> _YOUR ASSIGNMENT_: According to the excerpt on load tap changers, what does the first branch in the method of claim 15 include?

14. The method of claim 11, wherein the uncontrolled semiconductor
switch comprises a diode or.
15. A method of operating a load tap changer comprising:
transferring an electric current flowing in a mechanical switch
connected between a first tap and an output terminal of a voltage
conversion device to a first branch including a semiconductor
switch; diverting the electric current flowing in the first branch
to a second branch including an impedance component or an
uncontrolled semiconductor switch; and transferring the electric
current flowing in the second branch to the mechanical switch
connected between a second tap and the power terminal.
16. The method of claim 15, wherein transferring the electric
current flowing in the mechanical switch comprises first connecting
the first branch between the first tap and the power terminal and
then disconnecting the mechanical switch from the first tap.
17. The method of claim 15, wherein diverting the electric current
flowing in the first branch comprises first connecting the second
branch to the second tap and then disconnecting the first branch
from the first tap.
18. The method of claim 15, wherein transferring the electric
current flowing in the second branch comprises first connecting the
mechanical switch to the second tap and then disconnecting the
second branch from the second tap.
19. A load tap changer comprising: a mechanical switch connected to
a power terminal of a voltage conversion device to carry an
electric current and activated to switch from a first tap to a
second tap of the voltage conversion device when a tap change
signal is received; an impedance branch or an uncontrolled
semiconductor switch connected between the first tap and the power
terminal of the voltage conversion device when the tap change
signal is received and disconnected before the mechanical switch is
connected to the second tap; and a semiconductor switch connected
between the second tap and the power terminal of the voltage
conversion device before the mechanical switch is connected to the
second tap, wherein the semiconductor switch is disconnected after
the mechanical switch is connected to the second tap.

> _RECORD SET_:
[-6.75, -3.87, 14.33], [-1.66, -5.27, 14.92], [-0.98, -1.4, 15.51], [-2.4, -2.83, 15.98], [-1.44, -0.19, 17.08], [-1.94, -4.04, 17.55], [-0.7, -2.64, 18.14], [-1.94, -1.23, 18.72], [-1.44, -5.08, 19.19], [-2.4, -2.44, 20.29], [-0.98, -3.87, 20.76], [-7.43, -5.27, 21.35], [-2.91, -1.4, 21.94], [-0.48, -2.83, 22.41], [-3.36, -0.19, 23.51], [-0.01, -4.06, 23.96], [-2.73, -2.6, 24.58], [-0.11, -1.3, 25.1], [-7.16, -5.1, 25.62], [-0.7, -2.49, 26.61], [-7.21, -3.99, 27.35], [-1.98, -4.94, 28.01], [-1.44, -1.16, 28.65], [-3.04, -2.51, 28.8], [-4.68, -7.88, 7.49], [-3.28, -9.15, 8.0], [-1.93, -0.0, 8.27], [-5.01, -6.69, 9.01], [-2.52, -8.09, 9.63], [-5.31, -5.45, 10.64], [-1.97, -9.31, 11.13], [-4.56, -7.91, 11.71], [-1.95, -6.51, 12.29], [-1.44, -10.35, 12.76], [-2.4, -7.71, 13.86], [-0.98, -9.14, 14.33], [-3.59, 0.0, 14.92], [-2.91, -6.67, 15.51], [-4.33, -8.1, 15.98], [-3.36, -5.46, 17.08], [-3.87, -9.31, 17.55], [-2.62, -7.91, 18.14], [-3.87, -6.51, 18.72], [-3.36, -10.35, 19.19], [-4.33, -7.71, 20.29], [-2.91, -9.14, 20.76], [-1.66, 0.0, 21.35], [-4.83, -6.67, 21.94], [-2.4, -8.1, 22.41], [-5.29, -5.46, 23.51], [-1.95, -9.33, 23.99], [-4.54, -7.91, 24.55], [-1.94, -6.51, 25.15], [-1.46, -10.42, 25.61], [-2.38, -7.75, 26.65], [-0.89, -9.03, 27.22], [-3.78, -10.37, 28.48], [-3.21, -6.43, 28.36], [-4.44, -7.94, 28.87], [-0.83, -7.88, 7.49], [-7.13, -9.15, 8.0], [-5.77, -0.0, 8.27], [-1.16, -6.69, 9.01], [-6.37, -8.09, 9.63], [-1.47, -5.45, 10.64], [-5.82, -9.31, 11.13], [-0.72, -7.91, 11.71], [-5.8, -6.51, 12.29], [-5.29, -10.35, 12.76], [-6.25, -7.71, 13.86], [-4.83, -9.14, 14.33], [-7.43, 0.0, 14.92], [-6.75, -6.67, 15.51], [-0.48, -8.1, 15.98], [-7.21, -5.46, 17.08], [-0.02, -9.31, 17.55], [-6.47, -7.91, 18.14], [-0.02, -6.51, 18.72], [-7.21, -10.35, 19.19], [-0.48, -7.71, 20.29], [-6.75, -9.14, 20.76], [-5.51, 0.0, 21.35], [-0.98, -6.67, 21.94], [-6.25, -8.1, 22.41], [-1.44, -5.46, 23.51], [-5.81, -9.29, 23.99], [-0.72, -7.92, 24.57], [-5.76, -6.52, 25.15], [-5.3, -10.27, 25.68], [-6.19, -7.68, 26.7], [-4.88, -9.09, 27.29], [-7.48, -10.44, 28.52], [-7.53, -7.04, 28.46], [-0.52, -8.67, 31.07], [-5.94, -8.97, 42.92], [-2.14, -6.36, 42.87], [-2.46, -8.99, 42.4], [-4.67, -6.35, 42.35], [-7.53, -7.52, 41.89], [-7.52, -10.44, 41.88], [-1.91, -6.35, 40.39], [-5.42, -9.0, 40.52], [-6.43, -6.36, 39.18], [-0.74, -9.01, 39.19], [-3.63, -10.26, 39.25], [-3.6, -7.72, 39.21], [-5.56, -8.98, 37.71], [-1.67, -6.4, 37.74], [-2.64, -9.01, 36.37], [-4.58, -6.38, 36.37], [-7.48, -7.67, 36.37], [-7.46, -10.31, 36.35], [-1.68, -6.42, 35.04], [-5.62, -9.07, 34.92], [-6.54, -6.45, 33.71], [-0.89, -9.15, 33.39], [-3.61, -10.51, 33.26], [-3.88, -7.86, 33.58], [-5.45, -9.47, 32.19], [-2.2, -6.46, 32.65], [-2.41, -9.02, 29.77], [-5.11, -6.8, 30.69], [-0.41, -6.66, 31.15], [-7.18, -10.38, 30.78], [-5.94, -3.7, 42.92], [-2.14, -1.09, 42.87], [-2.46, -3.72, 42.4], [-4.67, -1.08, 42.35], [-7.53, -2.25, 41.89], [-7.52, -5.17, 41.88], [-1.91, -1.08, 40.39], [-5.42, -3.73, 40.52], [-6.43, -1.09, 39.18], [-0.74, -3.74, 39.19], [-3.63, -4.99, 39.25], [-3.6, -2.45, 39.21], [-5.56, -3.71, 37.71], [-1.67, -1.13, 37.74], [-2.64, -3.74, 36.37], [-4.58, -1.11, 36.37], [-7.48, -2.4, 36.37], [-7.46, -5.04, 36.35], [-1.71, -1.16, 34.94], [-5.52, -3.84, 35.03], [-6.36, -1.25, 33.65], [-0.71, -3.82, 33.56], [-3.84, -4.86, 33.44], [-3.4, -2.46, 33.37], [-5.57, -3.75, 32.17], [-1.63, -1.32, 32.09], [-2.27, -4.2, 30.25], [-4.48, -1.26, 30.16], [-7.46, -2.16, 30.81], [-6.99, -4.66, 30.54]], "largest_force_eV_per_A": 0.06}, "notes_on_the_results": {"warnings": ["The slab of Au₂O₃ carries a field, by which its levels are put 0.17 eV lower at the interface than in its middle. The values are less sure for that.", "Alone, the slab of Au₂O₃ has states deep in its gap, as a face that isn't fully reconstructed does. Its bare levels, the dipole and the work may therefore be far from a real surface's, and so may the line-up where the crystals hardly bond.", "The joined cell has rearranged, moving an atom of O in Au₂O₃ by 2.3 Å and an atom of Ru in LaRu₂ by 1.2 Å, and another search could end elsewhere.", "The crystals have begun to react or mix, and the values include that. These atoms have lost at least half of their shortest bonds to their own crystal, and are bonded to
--
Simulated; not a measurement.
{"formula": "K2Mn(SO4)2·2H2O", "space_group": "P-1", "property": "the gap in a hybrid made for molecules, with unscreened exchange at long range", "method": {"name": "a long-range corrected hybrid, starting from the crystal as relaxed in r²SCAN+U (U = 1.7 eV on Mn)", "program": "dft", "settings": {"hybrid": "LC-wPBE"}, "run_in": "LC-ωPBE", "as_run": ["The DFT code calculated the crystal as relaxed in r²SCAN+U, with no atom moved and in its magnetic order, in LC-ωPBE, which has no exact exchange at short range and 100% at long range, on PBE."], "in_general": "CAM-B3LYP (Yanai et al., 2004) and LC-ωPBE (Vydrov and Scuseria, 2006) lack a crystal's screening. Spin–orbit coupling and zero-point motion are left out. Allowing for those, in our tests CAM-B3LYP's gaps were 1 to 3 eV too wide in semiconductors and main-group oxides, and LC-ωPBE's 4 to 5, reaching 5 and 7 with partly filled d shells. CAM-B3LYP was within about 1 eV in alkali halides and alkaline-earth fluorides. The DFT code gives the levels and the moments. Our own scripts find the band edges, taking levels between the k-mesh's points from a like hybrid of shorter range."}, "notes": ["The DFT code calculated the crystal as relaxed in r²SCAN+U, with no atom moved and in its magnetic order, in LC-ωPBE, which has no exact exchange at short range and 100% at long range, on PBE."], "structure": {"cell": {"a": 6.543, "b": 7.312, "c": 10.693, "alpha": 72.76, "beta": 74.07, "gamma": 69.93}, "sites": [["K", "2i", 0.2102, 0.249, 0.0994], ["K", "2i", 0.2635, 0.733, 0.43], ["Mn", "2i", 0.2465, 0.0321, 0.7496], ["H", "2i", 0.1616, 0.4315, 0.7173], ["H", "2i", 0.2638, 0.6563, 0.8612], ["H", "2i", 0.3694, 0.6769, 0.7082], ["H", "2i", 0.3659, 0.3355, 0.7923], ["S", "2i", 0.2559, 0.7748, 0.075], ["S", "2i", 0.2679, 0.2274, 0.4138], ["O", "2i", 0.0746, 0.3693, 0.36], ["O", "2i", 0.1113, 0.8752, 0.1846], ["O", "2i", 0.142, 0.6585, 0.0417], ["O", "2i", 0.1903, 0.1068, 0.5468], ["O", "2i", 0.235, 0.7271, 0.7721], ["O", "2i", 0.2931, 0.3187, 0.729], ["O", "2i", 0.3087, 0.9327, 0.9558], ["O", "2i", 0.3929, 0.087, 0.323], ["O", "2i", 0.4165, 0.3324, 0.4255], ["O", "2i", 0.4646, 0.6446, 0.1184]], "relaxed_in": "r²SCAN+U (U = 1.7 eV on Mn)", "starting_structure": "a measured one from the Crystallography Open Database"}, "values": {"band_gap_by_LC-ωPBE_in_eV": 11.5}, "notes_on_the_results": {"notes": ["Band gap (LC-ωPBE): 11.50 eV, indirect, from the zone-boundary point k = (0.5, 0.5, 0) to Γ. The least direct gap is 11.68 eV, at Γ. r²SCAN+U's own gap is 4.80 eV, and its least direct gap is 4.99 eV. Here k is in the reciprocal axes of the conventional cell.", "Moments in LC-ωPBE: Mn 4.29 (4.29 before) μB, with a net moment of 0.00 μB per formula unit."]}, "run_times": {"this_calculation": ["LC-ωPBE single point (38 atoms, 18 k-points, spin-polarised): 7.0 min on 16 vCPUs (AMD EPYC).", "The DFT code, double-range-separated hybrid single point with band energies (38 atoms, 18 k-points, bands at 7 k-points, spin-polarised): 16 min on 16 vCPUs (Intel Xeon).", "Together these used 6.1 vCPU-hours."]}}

> _ANSWER SPACE_: A semiconductor switch.